### Task details
Every line in the listing below from the one with "Calculations on a" through the one with "With HSE06, we obtain for a" is to be reproduced exactly, both ends included; leave out the rest.

### Dataset

Simulation summary

## Ta8Al in I4/mmm, #139, biaxially strained by -0.5% in the (001) plane
PET-OMAD-S (machine-learned potential) results
strain energy per atom: 0.480 meV per atom
mean in-plane stress (negative in compression): -0.898 GPa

{"formula": "Cu2NiSn", "sg": "P4/nmm", "xc": "PET-OMat-S (machine-learned potential)", "ΔEf [eV/atom]": -0.1, "expt.": "Cu2NiSn (alloy, Fm-3m): formation enthalpy = -56.39 kJ/mol (298 K, tin solution drop calorimetry)"}
{"formula": "MoS6TiW", "sg": "P3m1", "xc": "rVV10", "ΔEf [eV/atom]": -1.0}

tetragonal TaGeSi (I4mm) (+2% [110] uniaxial strain) was studied in PET-OMat-S (machine-learned potential), where its strain energy equals 6.133 meV/atom and its uniaxial stress (+ tensile, − compressive) equals 6.104 GPa. Nb4AlN5 (C2/m) (-2% biaxial strain in the (100) plane) was studied in PBE (remark: doubtful), where its strain energy equals 9.440 meV/atom. Within PBE, ReO3-type WO₃ (biaxially strained by -1% in the (001) plane) is found to have a strain energy of 6.684 meV/atom and a mean biaxial stress (tension positive) of -6.983 GPa. Within rigid-ion Morse (force field), rhombohedral ScAlO₃ (R32) (+1.5% [0001] uniaxial strain) is found to have a strain energy of 2.064 meV/atom and a uniaxial stress (+ tensile, − compressive) of 4.388 GPa. rhombohedral ZnSnN₂ (R3m) ((0001) in-plane biaxial strain of +2%, no out-of-plane cell relaxation) was studied in LDA, where its strain energy equals 11.91 meV/atom and its mean biaxial stress (tension positive) equals 7.025 GPa. Within MACE-MPA-0+D3(BJ) (machine-learned potential), orthorhombic HfTi₃O₈ (Immm) (+1% [010] uniaxial strain) is found to have a strain energy of 1.313 meV/atom and a uniaxial stress (+ tensile, − compressive) of 3.791 GPa. Within CHGNet 0.3.0 (machine-learned potential), fluorite-type SrCl2 (Fm-3m) (+2% biaxial strain in the (001) plane) is found to have a strain energy of 4.262 meV/atom and a mean biaxial stress (tension positive) of 1.097 GPa. Within SevenNet-0 (machine-learned potential), monoclinic LaYTa₂O₈ (C2) (biaxially strained by +1.5% in the (001) plane) is found to have a strain energy of 3.139 meV/atom and a mean biaxial stress (tension positive) of 2.376 GPa. t-HfO₂ (biaxially strained by +1.5% in the (110) plane) was studied in PET-OMat-S (machine-learned potential), where its strain energy equals 5.876 meV/atom and its mean biaxial stress (tension positive) equals 5.311 GPa. Ga3Al2P3As2 (R3m) (+3% shear strain between [0001] and [1-100]) was studied in PET-OMAD-S+D3(BJ) (machine-learned potential), where its strain energy equals 2.101 meV/atom and its shear component of the stress tensor equals 1.067 GPa. monoclinic RuO₄ (C2/c) (biaxially strained by +0.75% in the (100) plane) was studied in r2SCAN+D3(BJ), where its strain energy equals -0.077 meV/atom and its mean biaxial stress (tension positive) equals 0.226 GPa. Within EAM (force field), trigonal CoFe (P3̄m1) (biaxially strained by -1% in the (101̄0) plane) is found to have a strain energy of 1.356 meV/atom and a mean biaxial stress (tension positive) of -1.998 GPa. trigonal Hg₂SSe (P3m1) (+1.5% [0001] uniaxial strain) was studied in rev-vdW-DF2, where its strain energy equals 1.050 meV/atom and its uniaxial stress (+ tensile, − compressive) equals 0.803 GPa. L11 CoPt (-3% [0001] uniaxial strain) was studied in SevenNet-0 (machine-learned potential), where its strain energy equals 9.439 meV/atom and its uniaxial stress (+ tensile, − compressive) equals -7.066 GPa. Within PET-MAD-S 1.6 (machine-learned potential), monoclinic MgZnO₂ (C2/m) (biaxially strained by +3% in the (001) plane) is found to have a strain energy of 15.18 meV/atom and a mean biaxial stress (tension positive) of 7.929 GPa. YScGaN3 (P3m1) (+1.5% biaxial strain in the (0001) plane) was studied in PET-OMat-S+D3(BJ) (machine-learned potential), where its strain energy equals 6.787 meV/atom and its mean biaxial stress (tension positive) equals 5.977 GPa.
Simulation summary

Within r2SCAN meta-GGA, cubic AgCl$_6$Cs$_2$Sb is found to have a hole effective mass (harmonic mean over directions) of 0.410 m₀. Within DFT (PBEsol), Ca3PbSe4 (space group Pm-3m) is found to have a hole effective mass (harmonic mean over directions) of 0.104 m₀, a shear modulus (VRH average) of 31.56 GPa, a Young's modulus E in the Hill approximation of 78.98 GPa, a maximum zone-centre vibrational frequency of the computational cell of 179.4 1/cm, a ν (Hill average) of 0.251 and an isotropic aggregate V$_P$ of 4.321 km s⁻¹. Within WC, O3-NaO$_2$Rh (biaxially strained by -3% in the (0001) plane) is found to have a hole effective mass (harmonic mean over directions) of 3.200 m₀, an E$_{strain}$ of 18.85 meV atom⁻¹ and an average of the two in-plane principal stresses (tension taken as positive) of -9.422 GPa. BrCu (space group P6$_3$mc, #186) was studied in TPSS, where its hole effective mass (harmonic mean over directions) equals 0.602 m₀. As measured, BrCu (F-43m) has a hole mass of 1.4 m_e (weighted average). Within DFT (PBE), Ca$_4$OS$_3$ (space group Pm$\bar{3}$m, #221) is found to have a hole effective mass (harmonic mean over directions) of 0.749 m₀. Within AM05, KSbZn (space group P$\bar{6}$m2, #187) is found to have a hole effective mass (harmonic mean over directions) of 0.119 m₀. Within PW91, TeZn (space group F$\bar{4}$3m, #216) is found to have a hole effective mass (harmonic mean over directions) of 0.179 m₀. Experimentally, TeZn (F-43m) has a hole mass of 0.65 m_e (zincblende). Within r2SCAN meta-GGA, zinc-blende SZn is found to have a hole effective mass (harmonic mean over directions) of 0.399 m₀. In experiments on it, the hole mass is 0.59 m_e (zincblende, 300 K). Within DFT-LDA, K$_7$NaS$_4$ (space group P$\bar{4}$3m, #215) is found to have a hole effective mass (harmonic mean over directions) of 2.774 m₀ and an enthalpy of mixing ΔH$_{mix}$ from the Fm$\bar{3}$m end members Na$_2$S and K$_2$S of 17.44 meV atom⁻¹. Within GLLB-SC, O$_4$SiSn (space group I$\bar{4}$, #82) (-2.4% [001] uniaxial strain) (remark: doubtful) is found to have a hole effective mass (harmonic mean over directions) of 5.158 m₀. Within DFT (PBEsol), GaN$_2$Sc (space group P3m1, #156) (biaxially strained by -2% in the (0001) plane) (remark: doubtful) is found to have a hole effective mass (harmonic mean over directions) of 5.210 m₀. rock-salt CaO (space group Fm-3m) (at 4 GPa) was studied in r2SCAN meta-GGA, where its hole effective mass (harmonic mean over directions) equals 0.866 m₀. Al$_6$NP$_5$ (space group P31m, #157) was studied in optB88-vdW, where its hole effective mass (harmonic mean over directions) equals 0.447 m₀. Within GLLB-SC, akimotoite (MgO$_3$Si) (space group R$\bar{3}$, #148) (under 6 GPa pressure) (remark: doubtful) is found to have a hole effective mass (harmonic mean over directions) of 2.723 m₀. Na4IBr3 (space group Pm-3m) was studied in TPSS, where its hole effective mass (harmonic mean over directions) equals 0.986 m₀ and its enthalpy of mixing ΔH$_{mix}$ from the Fm$\bar{3}$m end members NaI and NaBr equals 19.61 meV atom⁻¹. Within GFN1-xTB (tight binding), GeSi$_3$ (space group P3m1, #156) (-0.5% [0001] uniaxial strain) is found to have a hole effective mass (harmonic mean over directions) of 0.317 m₀, an E$_{strain}$ of 0.261 meV atom⁻¹ and a σ (uniaxial, tension positive) of -0.750 GPa.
First-principles data

With HSE06, we obtain for orthorhombic Mg₂Zn₅Te₇ (space group Imm2) a calculated largest eigenvalue gap in the neighborhood of the Fermi level of 2.431 eV and a calculated highest occupied to lowest unoccupied eigenvalue gap of 2.431 eV.

With CAM-B3LYP, we obtain for Pd substituting for Sn in Ca2SnO4 (space group Pbam) (1 in 4) a calculated largest eigenvalue gap in the neighborhood of the Fermi level of 6.436 eV and a calculated highest occupied to lowest unoccupied eigenvalue gap of 6.436 eV. In the lab, undoped Ca2SnO4 (Pbam) shows a band gap of 5.05 eV.

Calculations on a neutral vacancy on the O sublattice (V_O) in cubic cadmium monoxide (space group Pm-3n) (supercell size: 24 atoms) with PBEsol0 yield a calculated largest eigenvalue gap in the neighborhood of the Fermi level of 2.613 eV and a calculated highest occupied to lowest unoccupied eigenvalue gap of 2.613 eV. As measured, undoped CdO (Fm-3m) has an optical gap of 2.2 eV.

Calculations on Mg2Cd3S5 (space group R3m) with DD-RSH-CAM yield a calculated largest eigenvalue gap in the neighborhood of the Fermi level of 3.381 eV and a calculated highest occupied to lowest unoccupied eigenvalue gap of 3.381 eV.

With HSE06, we obtain for a neutral vacancy on the S sublattice (V_S) (site 1 of 2) in tetragonal ordered ZnS₀.₇₅Te₀.₂₅ (space group P-4m2) (supercell size: 32 atoms) a calculated largest eigenvalue gap in the neighborhood of the Fermi level of 1.762 eV and a calculated highest occupied to lowest unoccupied eigenvalue gap of 1.762 eV.

Calculations on monoclinic Ba₂V₃O₉ (space group P2₁) with r²SCAN0 (remark: doubtful) yield a calculated largest eigenvalue gap in the neighborhood of the Fermi level of 4.152 eV.

Calculations on Bi substituting for Te (Bi_Te) in rhombohedral K₃TaSeTe₃ (space group R3m) (1 out of 12) with HSE06 yield a calculated largest eigenvalue gap in the neighborhood of the Fermi level of 0.859 eV, a calculated highest occupied to lowest unoccupied eigenvalue gap of 0.694 eV, a net μ_spin per cell of 1 μ_B and a highest spin moment of any atom of 0.307 μ_B.

With HISS, we obtain for a neutral In-on-Br antisite (4-fold site) in SrInClBr2 (space group P21/m) (30-atom cell) (remark: doubtful: the cell, or its vacuum, may be too small for this result) a calculated largest eigenvalue gap in the neighborhood of the Fermi level of 1.051 eV and a calculated highest occupied to lowest unoccupied eigenvalue gap of 0.649 eV.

Simulation summary

- zircon-type lanthanum vanadate, H-on-O substitution, 12.5% H: HSE06 unit cell dimension a 7.447 angstrom, lattice parameter c 6.600 angstrom, average distance from the dopant atom to the nearest neighboring atom 1.712 angstrom, relative variation of the volume per atom 0.815 %
- fluorite-type cobalt disilicide (Fm-3m), Sb-on-Co substitution, 1 in 8: r2SCAN unit cell dimension a 5.440 angstrom, average bond length at the dopant site (8 nearest neighbors) 2.653 angstrom, relative variation of the volume per atom 7.247 %
- orthorhombic barium titanate, Cd-on-Ti substitution, 1 in 8: r2SCAN unit cell dimension a 4.033 angstrom, unit-cell edge length b 5.742 angstrom, lattice parameter c 5.762 angstrom, average bond length at the dopant site (6 nearest neighbors) 2.206 angstrom, relative variation of the volume per atom 2.469 %
- Ba3Zr2TaO9 (P-3m1): r2SCAN unit cell dimension a 5.893 angstrom, lattice parameter c 7.218 angstrom
- Fe₄CoGa₂ (R-3m): r2SCAN unit cell dimension a 4.098 angstrom, lattice parameter c 17.49 angstrom
- CdGa₄Bi₄S (R3m): r2SCAN unit cell dimension a 4.445 angstrom, lattice parameter c 53.94 angstrom, density 6.797 g cm⁻³, average nearest-neighbor distance ⟨d_NN⟩ 2.646 angstrom, closest atom–atom distance 2.328 angstrom
- 211 MAX phase Nb₂AlC, Cr-on-Al substitution, 1 in 8: r2SCAN unit cell dimension a 3.105 angstrom, lattice parameter c 14.01 angstrom, average bond length at the dopant site (12 nearest neighbors) 3.004 angstrom, relative variation of the volume per atom 0.432 %
- Ba2Rh (P-3m1): r2SCAN unit cell dimension a 4.505 angstrom, lattice parameter c 7.451 angstrom
- FeIr₃ (Pm-3m): PBEsol unit cell dimension a 3.746 angstrom; vs lab value: a = 3.792 Å (chengdeite)
- half-Heusler TiIrAs (F-43m), P-on-As substitution, 1 in 16: r2SCAN unit cell dimension a 5.893 angstrom, average bond length at the dopant site (4 nearest neighbors) 2.494 angstrom, relative variation of the volume per atom -0.414 %
- Sr₆GeO₈ (Fm-3m): r2SCAN unit cell dimension a 10.02 angstrom
- Na₂ZrTeO₆ (R-3): r2SCAN unit cell dimension a 5.521 angstrom, lattice parameter c 13.61 angstrom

At the rVV10 level, Hf2Zr2S3Se5 (P3m1) (-1.5% biaxial strain in the (0001) plane) (remark: without LO-TO splitting) shows a top zone-centre optical mode of 316 cm-1.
{"formula": "β-diplatinum silicide", "case": "+3% uniaxial deformation along [1-100]", "xc": "LDA (VWN)", "computed VBM–CBM gap [eV]": 0.00}
{"formula": "Ti3NiSi4", "sg": "Pmc21", "case": "-1% biaxial strain in the (001) plane", "xc": "PBE", "computed VBM–CBM gap [eV]": 0.00}
{"formula": "NaBiS2", "sg": "R-3m", "case": "-1.5% biaxial strain in the (0001) plane, other dimensions held", "experiment": "NaBiS2 (alloy, Fm-3m): band gap 1.4 eV (nanostructure, optical absorption)", "xc": "HSE06@PBE", "computed VBM–CBM gap [eV]": 2.15}
{"formula": "tetragonal ordered ZnS0.5Se0.5", "sg": "P-4m2", "case": "-1.5% isotropic strain within the (100) plane", "xc": "RPBE", "computed VBM–CBM gap [eV]": 1.81}
{"formula": "hexagonal Mo1 Se1 Te1", "sg": "P-6m2", "case": "-1.5% isotropic strain within the (0001) plane", "xc": "LDA", "computed VBM–CBM gap [eV]": 0.36}
{"formula": "PtS2 (platinum(IV) sulfide)", "case": "2D sheet", "xc": "GFN1-xTB (tight binding)", "computed VBM–CBM gap [eV]": 1.50}
{"formula": "tetragonal Ba1 O6 Sn1 Sr1 Ti1", "sg": "P4/nmm", "xc": "r²SCAN0", "remark": "doubtful: the cells may differ in a second way, such as a distortion that only some of them made, so their differences needn't come from the stated change", "computed VBM–CBM gap [eV]": 5.35}
{"formula": "orthorhombic Mn1 Ni6 V1", "sg": "Pmm2", "case": "strained +4.5% in shear between [010] and [100]", "xc": "PW91", "computed VBM–CBM gap [eV]": 0.00}
{"formula": "cubic Cs1 F3 Tl1", "sg": "Fm-3m", "xc": "GLLB-SC", "computed VBM–CBM gap [eV]": 2.86}
{"formula": "Si5GeN8", "sg": "Pm", "xc": "PW91", "computed VBM–CBM gap [eV]": 4.14}
{"formula": "rhombohedral Cd1 S2 Sn1", "sg": "R-3m", "xc": "PBE", "computed VBM–CBM gap [eV]": 0.23}
{"formula": "Pt3GeO4", "sg": "Cm", "xc": "HSE06@PBE", "remark": "doubtful: the step to a band edge, which was taken from another method's bands, may not hold here", "computed VBM–CBM gap [eV]": 0.57}
{"formula": "rhombohedral Al3 O6 Sc1", "sg": "R3", "case": "-0.5% isotropic strain within the (0001) plane", "xc": "rSCAN", "computed VBM–CBM gap [eV]": 5.82}
{"formula": "Ta2O5", "sg": "Cmmm", "case": "started as Cmmm", "experiment": "Ta2O5 (phase not stated): band gap 4.2 eV (300 K)", "xc": "PBEsol0", "computed VBM–CBM gap [eV]": 4.30}
{"formula": "cubic Cd1 O3 V1", "sg": "Pm-3m", "case": "external pressure of 12 GPa", "xc": "PBE+U", "computed VBM–CBM gap [eV]": 0.00}
{"formula": "hexagonal WS2 (tungsten disulphide)", "sg": "P63/mmc", "case": "+3.6% biaxial strain parallel to (0001), zero out-of-plane strain", "experiment": "unstrained WS2 (2H, P63/mmc): band gap 1.4 eV (bulk, indirect)", "xc": "GFN1-xTB (tight binding)", "computed VBM–CBM gap [eV]": 1.10}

DFT results

When chalcopyrite-type CuPN2 (+0.8% biaxial strain in the (100) plane) is calculated with GLLB-SC (remark: doubtful), the hole effective mass (harmonic mean over directions) is 1.635 m_0.
When Mg2Ni3Pt3 (space group No. 47) (on the lattice of Pt3Ni3Zn2) is calculated with PBEsol+DMFT, the calculated E_gap is 0.00 eV.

| Crystal | Space group | Case | Functional | Remark | Result | experimental value |
|---|---|---|---|---|---|---|
| Ge2S3Te | P3m1 | - | rev-vdW-DF2 | - | density of states within about 0.2 eV of the Fermi level 0.363 states/eV per atom | - |
| Zn6Ni5Mn | Immm | - | SevenNet-0 (machine-learned potential) | without LO-TO splitting | highest zone-center phonon 216 cm-1 | - |
| RhMo | Cmmm | - | SOGGA | - | formation energy -0.12 eV/atom | - |
| MnMoWV | P4/nmm | - | MACE-MPA-0 (machine-learned potential) | - | energy relative to the F-43m order 6.074 meV/atom | - |
| rhombohedral perovskite NbKO3 | - | - | HSE06+BSE | - | binding energy of the lowest direct exciton 0.726 eV; energy of the lowest bright exciton 4.138 eV; refractive index at 589 nm with excitons 2.327 | NbKO3 (Amm2): refractive index = 2.3 |
| ZnHg2MgTe4 | R3m | - | MACE-MPA-0 (machine-learned potential) | - | elastic constant C44 12.11 GPa; Poisson's ratio (Hill average) 0.322; longitudinal speed of sound in a polycrystal 3.028 km/s; transverse speed of sound in a polycrystal 1.552 km/s; elastic Debye temperature 158.8 K | - |
| Fe7Al2 | P-3m1 | at 2.5 GPa | PBEsol | - | magnetic moment 1.52 μB/atom | - |
| La2AsN | Imma | - | r²SCAN | - | volume 24.1 Å³/atom | - |
| ZrW2MoC4 | C2/m | - | LDA | - | density of states within about 0.2 eV of the Fermi level 0.434 states/eV per atom | - |
| Cu3Ni4LuO12 | Im-3 | - | SevenNet-0 (machine-learned potential) | - | lowest optical phonon at the zone centre (negative if imaginary) 81.07 cm⁻¹ | - |
| ZnPd | Pmmn | - | HSE06 | - | computed band gap 0.00 eV | - |
| Sc5Sb | Cmmm | - | r²SCAN | - | density of states within about 0.2 eV of the Fermi level 1.519 states/eV per atom | - |
| OsKOBr4 | C2/m | under uniaxial strain of -1.6% in the [001] direction | MS-PBEl | - | density of states within about 0.2 eV of the Fermi level 0.939 states/eV per atom | - |
| PdAu4Ag3 | I4/mmm | - | HSE06 | - | computed band gap 0.00 eV | - |
| Ga4CuIr3La2 | P-4m2 | +2% biaxial strain parallel to (110) | PBEsol | - | volume 18.6 Å³/atom | - |
| SnCr2C | R3m | - | r²SCAN | - | bulk modulus 100 GPa | - |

Calculated properties

[WO2F(OH)2(H2O)]- in aqueous media, distorted octahedral, S = 0 by B3LYP-D4/C-PCM with no outer waters => internuclear distance of the W–F bond 2.038 Å, shortest bond length from W to oxo 1.745 Å, longest bond length from W to oxo 1.750 Å, bond length R(W–OH) 1.963 Å, r(W–O_water) 2.478 Å
aqueous [WO2F(OH)(H2O)2], distorted octahedral, singlet by B3LYP-D4/C-PCM with no outer waters => internuclear distance of the W–F bond 1.933 Å, W–O bond length for the oxo ligand 1.733 Å, bond length R(W–OH) 1.921 Å, d_min(W–OH2) 2.318 Å, maximum W–O(water) bond length 2.351 Å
InP5Zn4 (P-1, triclinic) by r2SCAN+rVV10 → net magnetic moment μ 0.00 μ_B/atom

DFT-PBE predicts that V_{Ta}⁰ in NaLiTaNbO₆ [R3, No. 146] (simulation box of 40 atoms) has a total spin magnetic moment of the cell of 5 μ_B and a largest atomic spin magnetic moment of 0.815 μ_B. DFT (LDA) gives a sheet of Y2C2IBr [Cm] (1 layer) (remark: doubtful) an energy of cleavage of 0.18 J m-2.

### Solution to this exercise
Calculations on a neutral vacancy on the O sublattice (V_O) in cubic cadmium monoxide (space group Pm-3n) (supercell size: 24 atoms) with PBEsol0 yield a calculated largest eigenvalue gap in the neighborhood of the Fermi level of 2.613 eV and a calculated highest occupied to lowest unoccupied eigenvalue gap of 2.613 eV. As measured, undoped CdO (Fm-3m) has an optical gap of 2.2 eV.

Calculations on Mg2Cd3S5 (space group R3m) with DD-RSH-CAM yield a calculated largest eigenvalue gap in the neighborhood of the Fermi level of 3.381 eV and a calculated highest occupied to lowest unoccupied eigenvalue gap of 3.381 eV.

With HSE06, we obtain for a neutral vacancy on the S sublattice (V_S) (site 1 of 2) in tetragonal ordered ZnS₀.₇₅Te₀.₂₅ (space group P-4m2) (supercell size: 32 atoms) a calculated largest eigenvalue gap in the neighborhood of the Fermi level of 1.762 eV and a calculated highest occupied to lowest unoccupied eigenvalue gap of 1.762 eV.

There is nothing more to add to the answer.